#### Requirement
In the data below, find the line containing "TO phonon: calculated: r2SCANh", then set down that line and every later line up to and including the line containing "Electronic dielectric constant: calculated: HSEsol", exactly.
======
How well do first-principles methods describe rock-salt EuS?

Formation energy: calculated: DFT (LDA) -2.334 eV/atom; r2SCAN+rVV10 -2.493 eV/atom; DFT (r2SCAN) -2.456 eV/atom; BEEF-vdW -2.202 eV/atom; hybrid DFT (HSE06) -2.318 eV/atom; DFT (PBE) -2.181 eV/atom; PBE0 -2.337 eV/atom; vdW-DF2 -2.327 eV/atom; HSEsol -2.374 eV/atom; optB86b-vdW -2.312 eV/atom; revPBE+D3 -2.324 eV/atom; BEEF-vdW, with its ensemble's spread -2.202 eV/atom; DFT (PBEsol) -2.263 eV/atom; PET-OMat (a learned potential that was trained on PBE), at its own relaxed structure and not DFT's -2.17 eV/atom | expt.: -443.5 kJ/mol, or -2.298 eV/atom (formation enthalpy)
C11: calculated: hybrid DFT (HSE06) 121 GPa; RPBE 112 GPa; BLYP 110 GPa; DFT (PBEsol) 164 GPa; HSE06+D3 148 GPa; r2SCAN+rVV10 152 GPa; rev-vdW-DF2 155 GPa; DFT (r2SCAN) 141 GPa; DFT (LDA) 186 GPa; DFT (PBE) 134 GPa; r2SCAN0 130 GPa; PBE0 122 GPa; revPBE 117 GPa; optB86b-vdW 158 GPa | expt.: 130 GPa (ultrasonic velocity)
Net moment: calculated: vdW-DF2 3.495 μB/atom; DFT (LDA) 3.44 μB/atom; B3LYP 3.5 μB/atom; vdW-DF3-opt2 3.47 μB/atom; PBE0 3.5 μB/atom; DFT (PBEsol) 3.465 μB/atom; revPBE+D3 3.48 μB/atom; optB88-vdW 3.48 μB/atom; rVV10 3.47 μB/atom; DFT (PBE) 3.48 μB/atom; RPBE 3.5 μB/atom; DFT (r2SCAN) 3.5 μB/atom; hybrid DFT (HSE06) 3.5 μB/atom; TPSS 3.47 μB/atom | expt.: 3.4 μB (saturation moment per atom); 3.45 μB (saturation moment per atom); 3.48 μB (saturation moment per atom, NaCl type); 3.44 μB (saturation moment per atom, NaCl type, 0 K)
LO phonon: calculated: B3LYP 253 cm⁻¹; hybrid DFT (HSE06) 257 cm⁻¹; HSEsol 258 cm⁻¹; HSE06+D3 267 cm⁻¹ | expt.: 278 cm⁻¹ (cubic, 2 K, IR measurement); 266.5 cm⁻¹ (cubic, IR measurement); 266 cm⁻¹ (300 K)
C12: calculated: r2SCAN+rVV10 9.7 GPa; hybrid DFT (HSE06) 15.2 GPa; vdW-DF3-opt2 8.9 GPa; revPBE 11.2 GPa; DFT (LDA) 8.9 GPa; DFT (PBEsol) 8.9 GPa; vdW-DF-cx 8 GPa; B3LYP 17.2 GPa; DFT (PBE) 10.6 GPa; r2SCAN0 16.1 GPa; PBE0 15.4 GPa; optB88-vdW 10.5 GPa; revPBE+D3 2.8 GPa; DFT (r2SCAN) 11.2 GPa | expt.: 11 GPa (ultrasonic velocity)
TO phonon: calculated: r2SCANh 179 cm⁻¹; RPBE 175 cm⁻¹; r2SCAN+D4 201 cm⁻¹; PBE0 169 cm⁻¹; DFT (r2SCAN) 196 cm⁻¹; hybrid DFT (HSE06) 169 cm⁻¹; DFT (PBE) 196 cm⁻¹; r2SCAN0 175 cm⁻¹; DFT (LDA) 236 cm⁻¹; DFT (PBEsol) 221 cm⁻¹; HSE06+D3 190 cm⁻¹; revPBE+D3 220 cm⁻¹; rVV10 207 cm⁻¹; BLYP 170 cm⁻¹ | expt.: 178 cm⁻¹ (300 K); 186.5 cm⁻¹ (cubic, 2 K, IR measurement)
Curie-Weiss temperature: calculated: DFT (r2SCAN) 255 K; hybrid DFT (HSE06) 52 K | expt.: 19 K; 18.7 K
Static dielectric constant: calculated: HSEsol 14.8; B3LYP 14.4; hybrid DFT (HSE06) 13.9; HSE06+D3 14.1 | expt.: 11.1
Lattice constant a: calculated: rVV10 5.848 Å; vdW-DF2 6.018 Å; DFT (r2SCAN) 5.861 Å; DFT (PBEsol) 5.717 Å; DFT (LDA) 5.654 Å; optB86b-vdW 5.787 Å; r2SCAN0 5.977 Å; B3LYP 6.05 Å; vdW-DF3-opt2 5.781 Å; PBE0 5.974 Å; hybrid DFT (HSE06) 5.974 Å; DFT (PBE) 5.835 Å; HSE06+D3 5.859 Å; r2SCAN+rVV10 5.835 Å | expt.: 5.969 Å (rock salt (NaCl type), ceramic, powder X-ray diffraction); 5.96 Å (NaCl type); 5.968 Å (rocksalt, 298.15 K); 5.963 Å (powder XRD)
Electronic dielectric constant: calculated: HSEsol 7.13; B3LYP 5.6; HSE06+D3 7.15; hybrid DFT (HSE06) 5.97 | expt.: 4.9 (cubic); 4.7 (rocksalt, single crystal, 298 K, reflectivity); 5 (infrared reflectivity)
UAs (Pm-3m): calculated and measured properties

### Bulk modulus
| source | value | notes |
|---|---|---|
| MACE-MPA-0 (machine-learned potential) | 103.4 GPa | calculated |
| DFT-LDA | 117.5 GPa | calculated |
| rVV10 | 92.59 GPa | calculated |
| r2SCAN meta-GGA | 102.1 GPa | calculated |
| DFT (PBEsol) | 112.2 GPa | calculated |
| SevenNet-l3i5 (machine-learned potential) | 100.9 GPa | calculated |
| lab | 121.6 GPa | 8-coordinate, high-pressure phase |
How well do first-principles methods describe AgGaP2Se6 (P-31c)?

Volume: calculated: optPBE-vdW 25.01 Å³/atom; rev-vdW-DF2 23.58 Å³/atom; r2SCAN+rVV10 23.56 Å³/atom; CHGNet 0.3.0+D3(BJ) (machine-learned potential) 21.72 Å³/atom; r2SCAN+D4 23.72 Å³/atom; r2SCAN+D3(BJ) 23.41 Å³/atom; r2SCAN 24.84 Å³/atom; HSE06+D3 23.96 Å³/atom; PET-OMat-S+D3(BJ) (machine-learned potential) 23.14 Å³/atom | measured: 23.44 Å³/atom (diffraction)
Lattice constant a: calculated: r2SCAN+D3(BJ) 6.365 Å; HSE06+D3 6.372 Å | measured: 6.375 Å (diffraction)
Lattice constant c: calculated: r2SCAN+D3(BJ) 13.37 Å; HSE06+D3 13.65 Å | measured: 13.32 Å (diffraction)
Benchmark for LiOH (P4/nmm)

Formation energy: calculated: GGA-PBEsol -1.588 eV/atom; SCAN -1.664 eV/atom; PBE0 -1.611 eV/atom; BLYP -1.64 eV/atom; BEEF-vdW, with its ensemble's spread -1.579 eV/atom; HSEsol -1.64 eV/atom; GGA-PBE -1.557 eV/atom; DFT-LDA -1.796 eV/atom; MACE-MPA-0 (a learned potential that was trained on PBE), at its own relaxed structure and not DFT's -1.521 eV/atom; r2SCAN+D3 -1.672 eV/atom; r²SCAN -1.642 eV/atom; r2SCAN+D3(BJ) -1.673 eV/atom; HSE -1.607 eV/atom; SevenNet-l3i5+D3(BJ) (machine-learned potential) -1.595 eV/atom | experiment: -484.93 kJ/mol, or -1.6753 eV/atom (formation enthalpy, 298.15 K); -487.4 kJ/mol, or -1.684 eV/atom (formation enthalpy, powder, 298.15 K, solution calorimetry in water)
Density: calculated: r²SCAN 1.51 g/cm³; r2SCAN+D4 1.54 g/cm³; r2SCAN+rVV10 1.56 g/cm³; SCAN 1.52 g/cm³; optB86b-vdW 1.49 g/cm³; HSE 1.41 g/cm³; rev-vdW-DF2 1.47 g/cm³; GGA-PBE 1.36 g/cm³; r2SCAN+D3(BJ) 1.59 g/cm³; PBE+D3(BJ) 1.575 g/cm³; HSE06+D3 1.62 g/cm³ | experiment: 1430 kg/m³, or 1.43 g/cm³; 1.45 g/cm³ (298 K)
Benchmark for KMn6(P3O10)(P2O7)2 (P21/m)

Volume. Calculations give 11.91 Å³/atom with r2SCAN+U. In the lab it is 11.82 Å³/atom (diffraction).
======
#### Solution for this task
TO phonon: calculated: r2SCANh 179 cm⁻¹; RPBE 175 cm⁻¹; r2SCAN+D4 201 cm⁻¹; PBE0 169 cm⁻¹; DFT (r2SCAN) 196 cm⁻¹; hybrid DFT (HSE06) 169 cm⁻¹; DFT (PBE) 196 cm⁻¹; r2SCAN0 175 cm⁻¹; DFT (LDA) 236 cm⁻¹; DFT (PBEsol) 221 cm⁻¹; HSE06+D3 190 cm⁻¹; revPBE+D3 220 cm⁻¹; rVV10 207 cm⁻¹; BLYP 170 cm⁻¹ | expt.: 178 cm⁻¹ (300 K); 186.5 cm⁻¹ (cubic, 2 K, IR measurement)
Curie-Weiss temperature: calculated: DFT (r2SCAN) 255 K; hybrid DFT (HSE06) 52 K | expt.: 19 K; 18.7 K
Static dielectric constant: calculated: HSEsol 14.8; B3LYP 14.4; hybrid DFT (HSE06) 13.9; HSE06+D3 14.1 | expt.: 11.1
Lattice constant a: calculated: rVV10 5.848 Å; vdW-DF2 6.018 Å; DFT (r2SCAN) 5.861 Å; DFT (PBEsol) 5.717 Å; DFT (LDA) 5.654 Å; optB86b-vdW 5.787 Å; r2SCAN0 5.977 Å; B3LYP 6.05 Å; vdW-DF3-opt2 5.781 Å; PBE0 5.974 Å; hybrid DFT (HSE06) 5.974 Å; DFT (PBE) 5.835 Å; HSE06+D3 5.859 Å; r2SCAN+rVV10 5.835 Å | expt.: 5.969 Å (rock salt (NaCl type), ceramic, powder X-ray diffraction); 5.96 Å (NaCl type); 5.968 Å (rocksalt, 298.15 K); 5.963 Å (powder XRD)
Electronic dielectric constant: calculated: HSEsol 7.13; B3LYP 5.6; HSE06+D3 7.15; hybrid DFT (HSE06) 5.97 | expt.: 4.9 (cubic); 4.7 (rocksalt, single crystal, 298 K, reflectivity); 5 (infrared reflectivity)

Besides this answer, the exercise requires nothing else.